YOUR GOAL>
Restate word for word the lines of the material below, from the line with "[r2SCAN] R8 Ge" to the line with "[rev-vdW-DF2] α-GeSe [Pnma], sheet, 3", both lines included, and no others.

════════════════

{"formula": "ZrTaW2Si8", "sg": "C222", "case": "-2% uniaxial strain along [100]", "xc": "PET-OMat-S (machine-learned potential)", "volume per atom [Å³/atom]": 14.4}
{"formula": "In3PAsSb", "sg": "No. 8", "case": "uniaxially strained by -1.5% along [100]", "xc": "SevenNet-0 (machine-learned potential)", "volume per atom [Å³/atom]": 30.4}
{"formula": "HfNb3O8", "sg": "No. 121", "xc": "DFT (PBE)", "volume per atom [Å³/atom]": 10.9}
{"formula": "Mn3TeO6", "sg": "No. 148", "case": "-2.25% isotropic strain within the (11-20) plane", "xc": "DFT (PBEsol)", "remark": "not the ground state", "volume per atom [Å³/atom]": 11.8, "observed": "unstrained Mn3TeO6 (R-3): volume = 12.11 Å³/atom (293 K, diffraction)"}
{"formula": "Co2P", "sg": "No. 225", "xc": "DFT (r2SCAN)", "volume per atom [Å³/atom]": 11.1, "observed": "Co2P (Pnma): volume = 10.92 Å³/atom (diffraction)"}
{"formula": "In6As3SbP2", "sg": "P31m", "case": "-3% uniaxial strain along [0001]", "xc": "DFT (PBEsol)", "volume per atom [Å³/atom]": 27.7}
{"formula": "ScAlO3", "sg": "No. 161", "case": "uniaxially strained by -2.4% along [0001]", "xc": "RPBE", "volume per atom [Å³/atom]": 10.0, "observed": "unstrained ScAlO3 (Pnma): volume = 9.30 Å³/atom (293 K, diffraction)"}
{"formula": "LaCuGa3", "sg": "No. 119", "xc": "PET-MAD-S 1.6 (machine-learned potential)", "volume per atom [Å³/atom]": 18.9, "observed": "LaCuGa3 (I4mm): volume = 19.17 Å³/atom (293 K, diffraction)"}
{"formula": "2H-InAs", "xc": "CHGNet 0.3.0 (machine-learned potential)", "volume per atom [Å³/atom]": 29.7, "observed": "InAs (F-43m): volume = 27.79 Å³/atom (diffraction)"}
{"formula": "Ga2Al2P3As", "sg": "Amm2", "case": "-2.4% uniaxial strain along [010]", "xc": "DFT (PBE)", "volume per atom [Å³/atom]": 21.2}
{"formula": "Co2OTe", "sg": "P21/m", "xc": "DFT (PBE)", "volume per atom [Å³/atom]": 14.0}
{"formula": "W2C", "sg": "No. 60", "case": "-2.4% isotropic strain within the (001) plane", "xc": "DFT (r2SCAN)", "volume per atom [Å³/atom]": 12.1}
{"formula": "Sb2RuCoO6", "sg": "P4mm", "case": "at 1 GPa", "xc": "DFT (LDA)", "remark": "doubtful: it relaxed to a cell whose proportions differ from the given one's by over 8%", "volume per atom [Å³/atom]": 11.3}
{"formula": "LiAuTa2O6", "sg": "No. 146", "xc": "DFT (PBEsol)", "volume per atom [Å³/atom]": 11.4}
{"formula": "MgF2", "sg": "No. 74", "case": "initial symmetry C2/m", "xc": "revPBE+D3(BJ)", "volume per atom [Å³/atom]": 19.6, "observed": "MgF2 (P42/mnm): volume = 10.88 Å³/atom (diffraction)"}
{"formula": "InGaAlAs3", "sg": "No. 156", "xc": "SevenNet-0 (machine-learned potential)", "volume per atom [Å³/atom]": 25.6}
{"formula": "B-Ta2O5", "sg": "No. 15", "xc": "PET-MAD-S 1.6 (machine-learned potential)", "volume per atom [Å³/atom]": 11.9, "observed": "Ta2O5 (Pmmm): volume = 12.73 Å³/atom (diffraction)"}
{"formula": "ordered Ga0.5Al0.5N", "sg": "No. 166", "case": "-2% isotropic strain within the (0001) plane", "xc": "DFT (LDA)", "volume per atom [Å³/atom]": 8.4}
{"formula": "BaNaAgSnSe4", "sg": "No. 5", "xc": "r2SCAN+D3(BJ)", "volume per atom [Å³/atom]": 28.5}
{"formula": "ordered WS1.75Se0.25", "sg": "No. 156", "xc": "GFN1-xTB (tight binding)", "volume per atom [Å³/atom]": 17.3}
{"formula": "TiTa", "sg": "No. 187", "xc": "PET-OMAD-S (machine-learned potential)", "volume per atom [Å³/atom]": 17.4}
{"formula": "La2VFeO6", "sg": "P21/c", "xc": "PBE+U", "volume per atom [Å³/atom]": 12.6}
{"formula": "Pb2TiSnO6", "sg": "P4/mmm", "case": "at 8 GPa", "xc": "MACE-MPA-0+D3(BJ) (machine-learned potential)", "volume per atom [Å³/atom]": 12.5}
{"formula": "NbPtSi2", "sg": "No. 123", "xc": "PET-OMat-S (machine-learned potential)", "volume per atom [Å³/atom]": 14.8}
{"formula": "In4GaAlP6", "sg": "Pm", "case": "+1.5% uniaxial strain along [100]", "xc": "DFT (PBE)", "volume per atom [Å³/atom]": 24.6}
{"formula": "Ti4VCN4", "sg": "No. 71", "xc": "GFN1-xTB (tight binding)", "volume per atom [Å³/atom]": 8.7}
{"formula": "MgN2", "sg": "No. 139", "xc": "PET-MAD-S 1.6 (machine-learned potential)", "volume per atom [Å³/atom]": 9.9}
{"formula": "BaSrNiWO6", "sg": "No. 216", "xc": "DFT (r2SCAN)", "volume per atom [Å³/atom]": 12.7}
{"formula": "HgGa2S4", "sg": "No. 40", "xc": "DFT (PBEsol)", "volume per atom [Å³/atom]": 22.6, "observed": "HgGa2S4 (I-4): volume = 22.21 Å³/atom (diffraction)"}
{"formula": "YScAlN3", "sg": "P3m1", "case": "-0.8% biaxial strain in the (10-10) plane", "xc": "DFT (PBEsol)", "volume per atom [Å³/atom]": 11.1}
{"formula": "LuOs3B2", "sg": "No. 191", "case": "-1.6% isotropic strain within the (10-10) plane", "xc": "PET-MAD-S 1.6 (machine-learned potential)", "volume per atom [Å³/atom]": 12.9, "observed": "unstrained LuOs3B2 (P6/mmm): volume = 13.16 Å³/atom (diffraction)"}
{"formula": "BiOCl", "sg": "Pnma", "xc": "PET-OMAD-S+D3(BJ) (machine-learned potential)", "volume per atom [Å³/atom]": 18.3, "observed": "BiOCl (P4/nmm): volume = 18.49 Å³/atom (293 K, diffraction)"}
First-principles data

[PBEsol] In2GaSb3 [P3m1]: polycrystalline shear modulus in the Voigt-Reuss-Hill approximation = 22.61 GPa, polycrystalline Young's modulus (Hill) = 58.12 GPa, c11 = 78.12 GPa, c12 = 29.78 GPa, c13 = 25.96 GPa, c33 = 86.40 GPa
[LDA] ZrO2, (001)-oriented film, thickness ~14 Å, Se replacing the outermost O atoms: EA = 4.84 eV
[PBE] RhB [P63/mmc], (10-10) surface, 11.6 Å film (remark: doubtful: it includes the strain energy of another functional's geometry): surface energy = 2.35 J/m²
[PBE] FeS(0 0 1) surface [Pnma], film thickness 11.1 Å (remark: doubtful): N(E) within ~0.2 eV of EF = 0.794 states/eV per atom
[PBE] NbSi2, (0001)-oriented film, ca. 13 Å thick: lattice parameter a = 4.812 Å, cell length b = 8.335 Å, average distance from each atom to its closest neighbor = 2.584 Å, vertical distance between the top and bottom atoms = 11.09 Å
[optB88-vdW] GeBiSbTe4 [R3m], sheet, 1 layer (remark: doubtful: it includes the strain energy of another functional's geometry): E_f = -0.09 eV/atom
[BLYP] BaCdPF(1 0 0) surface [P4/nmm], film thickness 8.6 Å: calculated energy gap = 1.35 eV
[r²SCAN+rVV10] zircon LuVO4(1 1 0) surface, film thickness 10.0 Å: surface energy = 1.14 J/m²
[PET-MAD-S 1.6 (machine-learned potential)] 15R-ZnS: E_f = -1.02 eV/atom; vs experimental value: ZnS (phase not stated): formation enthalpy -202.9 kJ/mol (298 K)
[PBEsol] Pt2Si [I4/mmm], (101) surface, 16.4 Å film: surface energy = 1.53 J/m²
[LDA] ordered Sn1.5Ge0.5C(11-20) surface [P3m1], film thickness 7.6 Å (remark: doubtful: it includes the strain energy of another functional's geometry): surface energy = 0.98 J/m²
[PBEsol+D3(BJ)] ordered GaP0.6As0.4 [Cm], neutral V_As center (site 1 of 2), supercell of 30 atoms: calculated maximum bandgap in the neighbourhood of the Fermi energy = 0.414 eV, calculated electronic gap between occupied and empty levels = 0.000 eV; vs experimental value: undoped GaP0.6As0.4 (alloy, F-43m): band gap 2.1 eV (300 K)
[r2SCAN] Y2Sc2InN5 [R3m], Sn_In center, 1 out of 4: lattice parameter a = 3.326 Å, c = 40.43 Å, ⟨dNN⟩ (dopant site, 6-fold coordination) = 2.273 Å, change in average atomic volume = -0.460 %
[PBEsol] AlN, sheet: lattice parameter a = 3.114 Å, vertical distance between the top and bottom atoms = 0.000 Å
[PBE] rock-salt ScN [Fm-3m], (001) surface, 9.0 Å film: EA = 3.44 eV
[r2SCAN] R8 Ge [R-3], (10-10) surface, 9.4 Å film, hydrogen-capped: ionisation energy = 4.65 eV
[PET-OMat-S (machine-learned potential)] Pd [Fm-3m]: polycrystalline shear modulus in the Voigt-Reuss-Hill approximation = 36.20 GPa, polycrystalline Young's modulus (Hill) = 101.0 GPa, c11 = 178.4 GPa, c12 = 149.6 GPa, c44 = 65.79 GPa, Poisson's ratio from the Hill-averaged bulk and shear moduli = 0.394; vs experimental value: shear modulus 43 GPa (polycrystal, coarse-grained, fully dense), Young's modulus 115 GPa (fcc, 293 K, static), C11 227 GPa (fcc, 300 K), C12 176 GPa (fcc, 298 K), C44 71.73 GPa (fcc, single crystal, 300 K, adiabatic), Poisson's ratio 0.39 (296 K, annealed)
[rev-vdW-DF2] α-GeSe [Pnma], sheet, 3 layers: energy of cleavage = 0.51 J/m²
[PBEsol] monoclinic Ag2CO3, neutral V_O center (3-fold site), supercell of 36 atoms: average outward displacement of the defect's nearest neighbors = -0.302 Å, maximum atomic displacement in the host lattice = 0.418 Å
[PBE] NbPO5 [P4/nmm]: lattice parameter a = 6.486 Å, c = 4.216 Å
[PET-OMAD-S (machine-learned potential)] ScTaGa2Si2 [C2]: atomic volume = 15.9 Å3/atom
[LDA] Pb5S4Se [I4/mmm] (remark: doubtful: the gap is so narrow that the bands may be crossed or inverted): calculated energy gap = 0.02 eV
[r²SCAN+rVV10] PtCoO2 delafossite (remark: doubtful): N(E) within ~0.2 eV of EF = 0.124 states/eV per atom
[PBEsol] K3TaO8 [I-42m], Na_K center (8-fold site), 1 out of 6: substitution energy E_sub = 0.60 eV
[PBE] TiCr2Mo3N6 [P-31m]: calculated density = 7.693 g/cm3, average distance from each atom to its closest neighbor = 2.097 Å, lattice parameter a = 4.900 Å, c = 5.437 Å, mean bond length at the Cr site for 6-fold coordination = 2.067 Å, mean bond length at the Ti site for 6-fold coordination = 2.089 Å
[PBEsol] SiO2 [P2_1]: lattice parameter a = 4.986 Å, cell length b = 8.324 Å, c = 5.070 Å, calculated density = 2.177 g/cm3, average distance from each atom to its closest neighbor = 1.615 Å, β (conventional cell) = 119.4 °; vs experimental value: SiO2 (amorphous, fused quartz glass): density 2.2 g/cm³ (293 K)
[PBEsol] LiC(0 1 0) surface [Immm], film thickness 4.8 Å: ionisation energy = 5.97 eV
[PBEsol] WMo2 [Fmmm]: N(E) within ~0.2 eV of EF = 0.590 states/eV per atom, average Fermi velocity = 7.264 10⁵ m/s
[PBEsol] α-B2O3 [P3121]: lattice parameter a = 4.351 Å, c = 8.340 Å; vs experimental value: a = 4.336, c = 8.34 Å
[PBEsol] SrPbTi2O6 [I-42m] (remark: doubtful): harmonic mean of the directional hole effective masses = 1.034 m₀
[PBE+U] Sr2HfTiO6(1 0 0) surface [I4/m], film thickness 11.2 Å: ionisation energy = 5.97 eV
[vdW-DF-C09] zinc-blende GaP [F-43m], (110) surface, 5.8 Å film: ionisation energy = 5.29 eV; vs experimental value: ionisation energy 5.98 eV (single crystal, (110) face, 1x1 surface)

════════════════

SOLVED PROBLEM>
[r2SCAN] R8 Ge [R-3], (10-10) surface, 9.4 Å film, hydrogen-capped: ionisation energy = 4.65 eV
[PET-OMat-S (machine-learned potential)] Pd [Fm-3m]: polycrystalline shear modulus in the Voigt-Reuss-Hill approximation = 36.20 GPa, polycrystalline Young's modulus (Hill) = 101.0 GPa, c11 = 178.4 GPa, c12 = 149.6 GPa, c44 = 65.79 GPa, Poisson's ratio from the Hill-averaged bulk and shear moduli = 0.394; vs experimental value: shear modulus 43 GPa (polycrystal, coarse-grained, fully dense), Young's modulus 115 GPa (fcc, 293 K, static), C11 227 GPa (fcc, 300 K), C12 176 GPa (fcc, 298 K), C44 71.73 GPa (fcc, single crystal, 300 K, adiabatic), Poisson's ratio 0.39 (296 K, annealed)
[rev-vdW-DF2] α-GeSe [Pnma], sheet, 3 layers: energy of cleavage = 0.51 J/m²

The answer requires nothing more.